作者：林逋 （Author: Lin Bu, 10th century)
众芳摇落独暄妍 many fragrant sway fall alone warm beautiful
占尽风情向小园 occupy exhaust wind feeling toward small garden
疏影横斜水清浅 sparse shadow horizontal slanting water clear shallow
暗香浮动月黄昏 dim fragrant float move moon yellow dusk
霜禽欲下先偷眼 frost (white) bird about to go down first steal eye
粉蝶如知合断魂 pink butterfly if know should break soul
幸有微吟可相狎 luckily have tiny chant can each other intimate
不须檀板共金樽 not need hard wood clapper together gold goblet
This is the flower that shows us springtime beauty,
When the others have wobbled and fallen.
It’s the reason we love this small garden.
Its thin shadows slant across the clear, shallow water
Its hidden fragrance floats beneath the yellow moon.
A snow-white bird steals a look before landing.
If the pink butterflies knew it was here, their hearts should break.

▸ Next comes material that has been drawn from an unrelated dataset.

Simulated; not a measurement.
{"formula": "DyFe2SiC", "space_group": "Cmcm", "property": "relaxed structure and formation energy", "method": {"name": "r²SCAN", "program": "our DFT code", "known_error": "On magnetic metals in our tests, it missed measured formation enthalpies by 0.08 eV per atom and volumes by 2% on average. Its competing phases and elements may have used any of our builds. Put on one zero, their energies agreed within 0.13 meV per atom in nine of ten, but about one magnetic run in fifty ended in another state."}, "notes": ["A learned potential took the relaxation's first steps, and DFT finished it. No distortion of lower symmetry was looked for, except any that an order of spins or orbitals brings, so the crystal may be unstable against one.", "The hull is built from a list of measured and predicted phases of these elements, in the same method. Most of those were relaxed by a learned potential and then loosely by DFT, which in a few left the potential's cell as it was.", "The states at the Fermi level are averaged over about 0.1 eV.", "Our list of phases has no other structure of this formula, so none was compared.", "Dy is calculated as trivalent, with its 4f electrons held in the core, so their moment and levels are left out. Its PAW file is pslibrary's, regenerated with an added f projector that was set by agreement with VASP.", "Holding 4f in the core leaves false steps in formation energy from one lanthanide to the next. The energy above the hull mostly cancels these steps. r²SCAN puts the magnetic metals Cr, Fe and Co too low in energy beside many of their compounds, so one that has been made can seem unstable, most of all where that element is among its competing phases. In our tests, the formation energies of CoSb, Co₂P, Zr₂Co, HfCo₂, FeGe, FeSi and Cr₃Si lay about 0.1 to 0.2 eV per atom above measured ones, but those of Pt's alloys with Cr or Fe (CrPt₃, FePt, FePt₃ and Fe₃Pt) lay about as far below. A frozen 4f shell overstates the lanthanides' contraction.", "r²SCAN can give a metal moments that are too large, or that the real one lacks, and can choose the wrong order."], "structure": {"cell": {"a": 3.596, "b": 10.654, "c": 7.045}, "sites": [["Dy", "4c", 0, 0.4579, 0.25], ["Fe", "8f", 0, 0.1665, 0.0549], ["Si", "4c", 0, 0.7333, 0.25], ["C", "4a", 0, 0, 0]], "relaxed_in": "r²SCAN", "before_relaxation": {"source": "a calculated one from the Materials Project", "space_group": "Cmcm", "cell": {"a": 3.75, "b": 10.407, "c": 6.741}, "sites": [["Dy", "4c", 0, 0.45, 0.25], ["Fe", "8f", 0, 0.1659, 0.0624], ["Si", "4c", 0, 0.7301, 0.25], ["C", "4a", 0, 0, 0]]}}, "values": {"formation_energy_eV_per_atom": -0.464, "energy_above_hull_meV_per_atom": 0, "band_gap_eV": 0.0, "states_at_fermi_level_per_eV_per_atom": 0.35, "unenhanced_sommerfeld_coefficient_mJ_per_K2_per_mol_of_atoms": 0.82, "density_g_per_cm3": 7.73, "volume_Å3_per_atom": 13.5, "magnetic_order_without_4f_moments": "antiferromagnetic", "kind_of_order_is_decided_in_this_method": true, "net_moment_without_4f_moments_μB_per_formula_unit": 0.0, "dimensions_of_bonding": 3, "is_polar": false, "nearest_neighbours_Å": {"Fe–C": 1.82, "Fe–Si": 2.37, "Dy–C": 2.56}, "neighbours": {"Dy": "4 C at 2.56 Å, 3 Si (1 at 2.93 and 2 at 2.99 Å), 10 Fe (4 at 3.10, 4 at 3.17 and 2 at 3.40 Å) and 4 Dy (2 at 3.60 and 2 at 3.64 Å)", "Fe": "1 C at 1.82 Å, 3 Si (2 at 2.37 and 1 at 2.40 Å), 3 Fe (2 at 2.65 and 1 at 2.75 Å) and 4 Dy (2 at 3.10 and 2 at 3.17 Å)", "Si": "6 Fe (4 at 2.37 and 2 at 2.40 Å) and 3 Dy (1 at 2.93 and 2 at 2.99 Å)", "C": "2 Fe at 1.82 Å (180° apart) and 4 Dy at 2.56 Å [CFe₂Dy₄ octahedron]"}, "shortest_distances_of_other_pairs_Å": {"Si–Si": 3.6}, "lowest_mixture_of_other_formulas": [{"formula": "Dy2Fe2Si2C", "space_group": "C2/m", "share_of_atoms": 0.607, "formation_energy_eV_per_atom": -0.63, "structure_is_from": "the Materials Project"}, {"formula": "Fe8Si", "space_group": "C2/m", "share_of_atoms": 0.24, "formation_energy_eV_per_atom": -0.115, "structure_is_from": "our own calculations"}, {"formula": "Dy2FeC4", "space_group": "Ibam", "share_of_atoms": 0.093, "formation_energy_eV_per_atom": -0.368, "structure_is_from": "the Materials Project"}, {"formula": "C", "share_of_atoms": 0.06}], "energy_above_that_mixture_meV_per_atom": -20}, "notes_on_the_results": {"notes": ["Through its 4 C, Dy shares edges with 4 Dy, and corners with 4 Dy (Dy–C–Dy 180°). That count leaves out Fe and Si.", "The formation energy is relative to hcp Dy (taken without spin, though weak 5d moments would lower that metal by about 20 meV per atom in r²SCAN with 4f frozen), ferromagnetic bcc Fe, diamond Si and graphite."]}, "run_times": {"relaxation_and_ground_state": ["The learned potential PET-OMat, first guess at the structure, which DFT may not use (10 atoms): 8 s on 4 vCPUs (AMD EPYC).", "Our DFT code, r²SCAN single point, 12 runs (10 atoms): from 11 s (80 k-points, spin-polarised) to 41 s (384 k-points, spin-polarised, light settings) on 4 vCPUs (AMD EPYC), summing to 5.0 min.", "Our DFT code, r²SCAN single point, 16 runs (spin-polarised): from 9 s (10 atoms, 300 k-points, light settings) to 24 s (20 atoms, 200 k-points, light settings) on 16 vCPUs (AMD EPYC), summing to 4.4 min.", "Our DFT code, r²SCAN relaxation, 10 runs (spin-polarised): from 11 s (10 atoms, 300 k-points, 2 steps) to 31 s (20 atoms, 144 k-points, 6 steps) on 16 vCPUs (AMD EPYC), summing to 3.8 min.", "Our DFT code, r²SCAN single point, 4 runs (spin-polarised, light settings): from 23 s to 3.5 min (both of those: 10 atoms, 384 k-points) on 16 vCPUs (AMD EPYC), summing to 6.3 min.", "Our DFT code, r²SCAN single point (10 atoms, 300 k-points, spin-polarised, light settings): 79 s on 4 vCPUs (AMD EPYC).", "Our DFT code, r²SCAN relaxation, 2 runs (10 atoms, 300 k-points, spin-polarised, 10 steps): 3.0 to 4.3 min each on 16 vCPUs (AMD EPYC).", "Our DFT code, r²SCAN single point with band energies (20 atoms, 336 k-points, bands at 168 k-points, spin-polarised): 40 s on 16 vCPUs (AMD EPYC).", "Together these used 6.4 vCPU-hours."]}}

Luckily, I can make these flowers my friends by softly chanting poems.
There’s no need for a golden chalice or a singing girl’s wooden clapper.
The poet Lin Bu was a famous recluse in the northern Song dynasty and lived a quiet life in a mountain by the West Lake during his later years. He was very fond of plums and cranes, and spent much time admiring them. Since he never married, he earned the reputation of “considering plums his wife and cranes his children,” which was not a compliment in a Confucian society, despite the fact that Lin Bu was a much admired poet. Lin Bu was highly admired in Japan where he came to be regarded as one of the poetic immortals. A famous Japanese painting of Bu hangs in the Metropolitan Museum of Art today.
Plum blossoms were very highly regarded in ancient Chinese culture and considered to be symbols of purity, courage, hope, longevity, and many other virtues, in part because they bloom very early in the year, often when there is still frost or snow on the ground. Even today, people say that its three stamens represent Sun Yat-sen’s three principles of the people and that its five petals represent the five branches of government.
We have included many color words in our translation, but it would be possible not to do so. “Yellow moon” frequently refers to dusk and could be translated as such. The “white” which describes a bird literally translates as frosty. The word for pink may also be a shortened version of a word for rouge. Some translations of this poem do not use the colors; we have chosen to use them both because we thought they painted a vivid image in a poem that takes place in a garden and because we suspect that Lin Bu deliberately chose to use yellow, gold, white, and pink since they are the colors of plum blossoms. As with so many translation choices, however, some of the original nuances have been lost. Our translation does not have dusk, frostiness, or a reference to such feminine allurements as rouge, all of which are hinted at in the original.
The second stanza of the poem is said to have originated from poetry first written by Jiang Wei, a poet living in an era slightly before Lin Bu. The poetic lines written by Jiang Wei are as follows (translated version): The bamboo’s shadows slant across the clear, shallow water; the cassia’s fragrance floats beneath the yellow moon. The first word in each of the two lines, namely, “bamboo” and “cassia” in the original was changed by Lin Bu into “sparse” and “hidden”. Lin Bu only changed two words in this stanza, both from noun to adjective, and he was able to demonstrate the beauty and fragrance of the plums. Today we could no longer find the complete version of Jiang Wei’s poem and only that couplet remains.